ASSIGNMENT
In one or two sentences, explain why, according to the message on Unicode and space in programming, compressing and uncompressing cannot be afforded in applications that handle vast amounts of "text" data.

PASSAGE FOR REVIEW
· · · · · · ·
Re: Unicode & space in programming & l10n

From: Asmus Freytag (asmusf@ix.netcom.com)
Date: Tue Sep 19 2006 - 00:46:00 CDT

  • Next message: Doug Ewell: "Re: Unicode & space in programming & l10n"

    Some additional thoughts:

    There are certain types of applications (web log processing for one)
    where handling vast amount of "text" data is important. In these
    situations, a reasonably dense representation of data will enable more
    processing with many fewer cache misses. The size of the mass-storage
    device is irrelevant, it's the size of your 'peephole' represented by
    your cache that's the limiting factor.

    In such situations, you cannot afford to compress/uncompress, as most
    data is seen only once.

    Finally, if most (much) of your data is ASCII due to the ASCII bias of
    protocols, then any format that's close to ASCII is beneficial. UTF-8
    fits that bill. SCSU and BOCU take too much processing time compared to
    UTF-8, and UTF-16/32 take too much space given the assumptions.

    Add to that the fact that often data streams are already in UTF-8, and
    that format becomes the format of choice for applications that have the
    constraints mentioned. (As has been pointed out, the 'bloat' for CJK is
    not a factor as long as the data always contains high proportion of ASCII.)

    SCSU was developed for a system that had bandwidth limitations in
    straight transmission. Except for communications to remote areas
    (wilderness, marine, space etc.) such severe limitations on transmission
    bandwidth are a thing of the past, and even then, the block compression
    algorithms can often be used to good advantage.
· · · · · · ·
INFORMATION PROVIDED
Calculations on CaCuF4 [I4/mcm] with r2SCAN+U yield a bulk modulus K of 88 GPa.

Calculations on Li₃CuO₂ [P4₂/mcm] with r²SCAN yield a bulk modulus K of 91 GPa.

Calculations on MgNiAl₆V₈O₃₂ [R3] with r2SCAN+rVV10 yield a bulk modulus K of 52 GPa.

Calculations on alpha-bismuth tetratitanate with r2SCAN+rVV10 yield a bulk modulus K of 129 GPa.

DFT results

Mg14ZrZn (space group P-6m2) | r2SCAN meta-GGA | ΔHf 0.0 eV/atom
Ba(O2)3 (space group C2/c) | r2SCAN meta-GGA | EFG tensor eigenvalue Vzz for Ba -11.6 ×10²¹ V/m² | Ba-site field-gradient asymmetry parameter 0.40 | abs(CQ) for Ba 66.4 MHz | frequency of the uppermost Ba NQR line 34.1 MHz
Tl₄Sc₃US₈ (space group R3̄m) | r2SCAN meta-GGA | calculated band gap in the presence of spin-orbit coupling 0.00 eV
Na2NiPuO6 (space group P21/c) | r2SCAN+U | ΔHf -2.0 eV/atom
Ag₃TeSe (space group R32) | r2SCAN meta-GGA | Fermi-level density of states g(EF) in the presence of SOC 0.17 per eV per atom
CsZn₄(BO₃)(PO₄)₂ (space group P2₁/m) | r2SCAN meta-GGA | valence-band separation Ev1 − Ev2 0.00 eV
Rb₆O(PO₄)Cl (space group F4̄3m) | r2SCAN meta-GGA | ΔHf -2.0 eV/atom
Cs2PbI3Cl (space group Immm) | r2SCAN+rVV10 | cell volume per atom 48 A^3/atom
Rb₃CeF₆ (space group P2₁/c) | r2SCAN+U | F 2p orbital occupancy per atom 5.7 | mean energy of the filled fluorine 2p states measured from the valence band edge -5.27 eV
Sc₃MgN (space group C2/m) | r2SCAN meta-GGA | second-order elastic constant C11 151 GPa | second-order elastic constant C12 30.3 GPa | second-order elastic constant C13 16.3 GPa | second-order elastic constant C22 164 GPa | second-order elastic constant C23 44.8 GPa | second-order elastic constant C33 177 GPa
CsBiSe2 (space group R3m) | r2SCAN+rVV10 | ΔHf -0.9 eV/atom
SrPdSbO₆ (space group P312) | r2SCAN meta-GGA | logarithmic volume derivative of the magnetic moment 0.05 | bulk modulus under hydrostatic loading 92.1 GPa
Rb₄Na₂BiP (space group P6̄m2) | r2SCAN+rVV10 | cell volume per atom 38 A^3/atom
AgAlCl5 (space group C2/c) | r2SCAN+rVV10 | cell volume per atom 26 A^3/atom
C₃₀H₃₈S₁₂ (space group P1̄) | r2SCAN+rVV10 | mean atoms-in-molecules (AIM) charge on C -0.10 e | mean atoms-in-molecules (AIM) charge on H 0.01 e | mean atoms-in-molecules (AIM) charge on S 0.20 e
C6H5Cl3Se (space group P-1) | r2SCAN+rVV10 | bulk modulus B0 13 GPa
La₂Rh₅GaB₂ (space group P4/mbm) | r2SCAN meta-GGA | cell volume per atom 15 A^3/atom
strontium selenite (space group P1) | r2SCAN meta-GGA | calculated band gap 4.8 eV
BaZnMnF₇ (space group P2₁/c) | r2SCAN+U | calculated smallest direct band-gap energy Eg,dir 1.81 eV
Sr₂CaNbO₆ (space group P2₁/c) | r2SCAN meta-GGA | μ_0M_s 0.081 T | spin polarisation at the Fermi level -100 %
Rb₃H₆TeO₆Cl₃ (space group R3̄c) | r2SCAN shifted to the HSE06 gap | refractive index n (λ → ∞) 1.58 | high-frequency dielectric constant 2.49 | real part of the complex refractive index at 589 nm 1.59 | long-wavelength birefringence 0.024 | Δn at 589 nm 0.025 | Abbe number (νd) 52
LiIn3As2Se2 (space group P-4m2) | r2SCAN+rVV10 | energy above the convex hull 6 meV/atom | atomization energy per atom 3.32 eV/atom | density 5.08 g/cm³
Ca2ScAlSe5 (space group Cmc21) | r2SCAN meta-GGA | conduction-band effective mass 0.63 mₑ
ytterbium(III) phosphide (space group Fm3̄m) | r2SCAN meta-GGA | reflectance at 450 nm 27 % | reflectance at 550 nm 27 % | reflectance at 633 nm 32 % | reflectance at 650 nm 32 %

Within r2SCAN, C on Si's site near the interface of nitrided SiO2 on the polar faces of 4H-SiC (5.8 Å into the 4H-SiC from interface 1, the Si face, (0001), of 4H-SiC against nitrided SiO2, at a site bonded to 4 C) (remark: one site in one model; one charge is only metastable; the same calculation in HSE06 missed its lab check) is found to have a +1/0 trap level above the valence band edge of 4H-SiC of -0.28 eV, a 0/-1 trap level above the valence band edge of 4H-SiC of 2.95 eV, a 0/-2 trap level above the valence band edge of 4H-SiC of 2.96 eV and a -1/-2 trap level above the valence band edge of 4H-SiC of 2.96 eV.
compound  symmetry  functional  result
CuTaO3  R-3  r2SCAN  valence-band hole effective mass within the ab plane 7.9 m_e; c-axis hole effective mass 20 m_e
ordered K2.5Na0.5P  P6_3/mmc  r2SCAN+rVV10  valence-band hole effective mass within the ab plane 5.9 m_e; c-axis hole effective mass 4.5 m_e
RaMg2RuH8  P4_2/mmc  r2SCAN  valence-band hole effective mass within the ab plane 7.3 m_e; c-axis hole effective mass 3.2 m_e
CaV2O4  P1  r2SCAN+U  mh* along [1−10] 2.8 m_e
SrSiS3  C2/m  r2SCAN  effective mass of holes at an angle of 29° to [101] 1.2 m_e; hole mass along the b-axis 1.5 m_e; effective mass of holes at an angle of 15° to [10−1] 1.8 m_e
BaCa(SO4)2  P-3m1  r2SCAN  valence-band hole effective mass within the ab plane 1.9 m_e
LiSr2LaTe4  P2/m  r2SCAN+rVV10  effective mass of holes at an angle of 15° to [101] 0.54 m_e; effective mass of holes at an angle of 15° to [10−1] 1.1 m_e; hole mass along the b-axis 1.5 m_e
RbTl2PbBr5  Immm  r2SCAN+rVV10  hole mass along the a-axis 0.24 m_e; c-axis hole effective mass 0.60 m_e; hole mass along the b-axis 2.3 m_e
EuSn2I6  R-3m  r2SCAN+rVV10  valence-band hole effective mass within the ab plane 10 m_e
SnTa(PO4)3  R3c  r2SCAN  valence-band hole effective mass within the ab plane 4.4 m_e; c-axis hole effective mass 7.2 m_e
K4LaPu3O12  I4/mmm  r2SCAN  valence-band hole effective mass within the ab plane 8.8 m_e; c-axis hole effective mass 1.9 m_e
Sr2UZrO6  P2_1/c  r2SCAN+U  effective hole mass along a direction 9° from the a axis 14 m_e; hole mass along the b-axis 15 m_e; effective hole mass along a direction tilted 9° from the normal to the a–b plane 28 m_e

Computed values

Within r2SCAN+rVV10, Cu3Ag6In2 [C2/m] is found to have an electronic density of states near the Fermi level (within about 0.4 eV) of 0.277 states/eV per atom. WSi2 [#62] (-0.8% biaxial strain in the (001) plane) was studied in DFT (r2SCAN), where its electronic density of states near the Fermi level (within about 0.4 eV) equals 0.093 states/eV per atom, its strain energy per atom equals 2.600 meV atom⁻¹ and its avg. in-plane stress (+ = tension) equals -3.757 GPa. Within HSE12+SOC, La12Sn3Al [#123] (on the lattice of La12Zn3Al) is found to have an electronic density of states near the Fermi level (within about 0.4 eV) of 0.926 states/eV per atom. Within vdW-DF2, MnRh2Al4 [#123] is found to have an electronic density of states near the Fermi level (within about 0.4 eV) of 0.486 states/eV per atom and a highest spin moment of any atom of 2.273 Bohr magnetons. Within DFT-PBEsol, CrN [#139] (+1% biaxial strain in the (110) plane) is found to have an electronic density of states near the Fermi level (within about 0.4 eV) of 0.799 states/eV per atom, a highest spin moment of any atom of 2.115 Bohr magnetons, a strain energy per atom of 2.843 meV atom⁻¹ and an avg. in-plane stress (+ = tension) of 6.287 GPa. In experiments on unstrained CrN (phase not stated), the ordered moment is 2.36 μB (for Cr, 4.2 K, low-temperature distorted phase, neutron diffraction). Within r2SCAN+D3(BJ), Sr3In2O4Te2 [#166] is found to have an electronic density of states near the Fermi level (within about 0.4 eV) of 0.237 states/eV per atom. NiPdSn2O8 [#44] was studied in DFT-PBEsol (remark: doubtful: the average over energy may be far from the value at the Fermi level itself, and can even change the other way), where its electronic density of states near the Fermi level (within about 0.4 eV) equals 0.418 states/eV per atom. Within DFT-PBEsol, Zr3PO [#148] (R-3 order with 62% unlike pairs) is found to have an electronic density of states near the Fermi level (within about 0.4 eV) of 0.540 states/eV per atom and an energy per atom referenced to the R-3-ordered phase with 25% unlike pairs of 50.03 meV atom⁻¹. MgAl2Nb6C3 [#8] (Cm order with 67% unlike pairs) was studied in DFT (r2SCAN), where its electronic density of states near the Fermi level (within about 0.4 eV) equals 0.362 states/eV per atom. Ru2CuAl6 [#15] (-1% uniaxial strain along [010]) was studied in r2SCAN+D3(BJ), where its electronic density of states near the Fermi level (within about 0.4 eV) equals 0.442 states/eV per atom, its strain energy per atom equals 0.421 meV atom⁻¹ and its axial stress under uniaxial loading (tensile positive) equals -0.655 GPa. Within r2SCAN+D3(BJ), CuV3O8 [#12] (+0.5% biaxial strain in the (010) plane) is found to have an electronic density of states near the Fermi level (within about 0.4 eV) of 0.230 states/eV per atom, a spin polarisation near the Fermi level of 16.29 % and a highest spin moment of any atom of 0.791 Bohr magnetons. Within hybrid DFT (HSE06), W4IrRhAl6 [#164] is found to have an electronic density of states near the Fermi level (within about 0.4 eV) of 0.314 states/eV per atom.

{"formula": "beta-tridymite SiO2", "sg": "P63/mmc", "case": "+0.8% biaxial strain in the (10-10) plane", "lab value": "SiO2 (amorphous): electron mass = 0.5 m_e (film, tunnelling effective mass, thermally grown thin oxide, Fowler-Nordheim tunnelling)", "xc": "DFT-PBE", "electron effective mass [m0]": 0.57}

| Compound | Symmetry | System | Functional | Remark | Result | experiment |
|---|---|---|---|---|---|---|
| La2CoAg | P21/m | - | DFT (r2SCAN) | - | D(E) averaged from about 0.2 eV below to about 0.2 eV above EF 0.700 states/eV per atom | - |
| rosiaite-type lead metaantimonate | - | - | DFT (PBEsol) | - | mean atomic volume 14.7 A^3/atom | volume 14.49 Å³/atom (diffraction) |
| Ga2Al3NSb4 | R3m | - | DFT (LDA) | - | calculated VBM–CBM gap 0.00 eV | - |
| Sc2Bi2Sb2Te9 | Cm | at a pressure of 2 GPa | r²SCAN+D3(BJ) | - | longest Sc–neighbour distance in the first coordination sphere 2.990 Å; volume change -5.567 % | - |
| Cd3S2Se | P63mc | at a pressure of 2 GPa | G0W0+BSE | - | median ħω of optical transitions 4.885 eV | - |
| KScHf2O6 | P4/mmm | at a pressure of 6 GPa | AM05 | - | calculated smallest valence-to-conduction band gap at the same k-point 2.146 eV | - |
| RbNa2Au3BiAs | R3m | - | SevenNet-0 (machine-learned potential) | doubtful: it relaxed to a cell whose proportions differ from the given one's by over 8% | mean atomic volume 28.1 A^3/atom | - |
| NbWMo2Se8 | Imm2 | - | vdW-DF-cx | - | D(E) averaged from about 0.4 eV below to about 0.4 eV above EF 0.284 states/eV per atom | - |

Simulation summary

MgVI4 (#10) by PET-OMat-S+D3(BJ) (machine-learned potential) (remark: without LO-TO splitting) => maximum zone-center phonon frequency (no LO-TO splitting) 249 cm^-1
Nb2Ti3V4 (#164) by r2SCAN => cell volume per atom 15.6 Å3/atom
delta′-Ti2N (#141) by PBEsol+DMFT => calculated band gap 0.00 eV
Zn2Cd2S2SeTe (Amm2) by LDA (remark: doubtful: it includes the strain energy of another functional's geometry) => ΔEf -0.58 eV atom⁻¹
SnCd2STe2 (#164), on the lattice of SnGe2STe2 by HSE06 => calculated band gap 0.00 eV
wurtzite-derived Mg2PN3, -2.4% biaxial strain in the (100) plane by HSE06 => calculated lowest direct bandgap 5.857 eV, hole eff. mass (directional harmonic avg.) 1.075 m0, E_strained − E_unstrained 11.95 meV per atom, average in-plane stress (σxx + σyy)/2 (tensile > 0) -7.309 GPa
Zr3Ti3Sn2 (#187) by r2SCAN => ΔEf -0.31 eV atom⁻¹
C14H12CoN2O10 (P-1), at 2 GPa by r²SCAN+rVV10 => first-shell Co bond distance (max.) 2.088 Å, ΔV/V -7.671 %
· · · · · · ·
TASK RESULT
Compressing and uncompressing cannot be afforded in such situations because most of the data is seen only once.